Picture of Good excuse to build a new BBQ! (pouring the concrete walk)
Seeing how we wanted to pour some concrete for a new patio/walk, why not build a new BBQ from brick. Soooo we got to work and included some rebar where the BBQ would go.

Step 2: Concrete walk poured

Picture of Concrete walk poured
Even though I measured the location of the rebar time and time again, I still got a little nervous lol
Too late now!

Step 3: The next day after the pour

Picture of The next day after the pour
Showing again the locations of the rebar. I wanted to make sure I had reenforcement in certain areas.

Step 4: First course

Picture of First course
Using 4" partition block, I set the first course trying to keep things straight, plumb and level as I could.

Step 5: 2nd course

Picture of 2nd course
With the 2nd course almost finished and my son wanting to contribute to the project, we made up a form for the lentil. I constructed the lentil with two pieces of 1 1/2" angle that suported and cradled firebrick. We then made the plywood form and hung 1/2" rebar length wise and tied that into the vertical rebar.
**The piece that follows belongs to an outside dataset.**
* ZrO₂:Gd (Pca2₁, 12.5% cation-site substitution, 3.12% of O sites vacant for charge balance), coherently strained (001) film, 0% biaxial, disorder represented by one Zr₂₈Gd₄O₆₂ quasirandom cell, single ferroelectric domain, 1-axis long, 3-axis parallel to the fluorite-referenced polarization: DFT-r2SCAN (remark: not checked against measurements; a more distorted form of the stress-free polar phase is lower) elastic constant C11 322 GPa, elastic constant C22 356 GPa, elastic constant C33 371 GPa, elastic constant C23 131 GPa, elastic constant C13 112 GPa, elastic constant C12 133 GPa
* wurtzite Al₀.₆₇Sc₀.₃₃N carrying Si on the cation sublattice at 8.33% site occupancy and C on the anion sublattice at 8.33% site occupancy, 0 GPa, Al₂₈Sc₁₆Si₄C₄N₄₄ quasirandom supercell, single configuration, one polar domain: DFT-r2SCAN (remark: not checked against measurements) elastic constant C11 314 GPa, elastic constant C12 152 GPa, elastic constant C13 129 GPa, elastic constant C33 214 GPa, elastic constant C44 107 GPa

We then poured it using hydraulic cement until the cavities of the first and second course were filled and the form as well, making sure all the air bubbles were out.

Step 6: 3rd course

Picture of 3rd course
The lentel looked like it turned out fine, we ended up with a rock solid structure that included the first and second course of block.
Note: All rebar locations were filled with hydraulic cement every second course.

Step 7: 4th course

Picture of 4th course
4th course set for the most part, still trying to keep things straight level and plumb.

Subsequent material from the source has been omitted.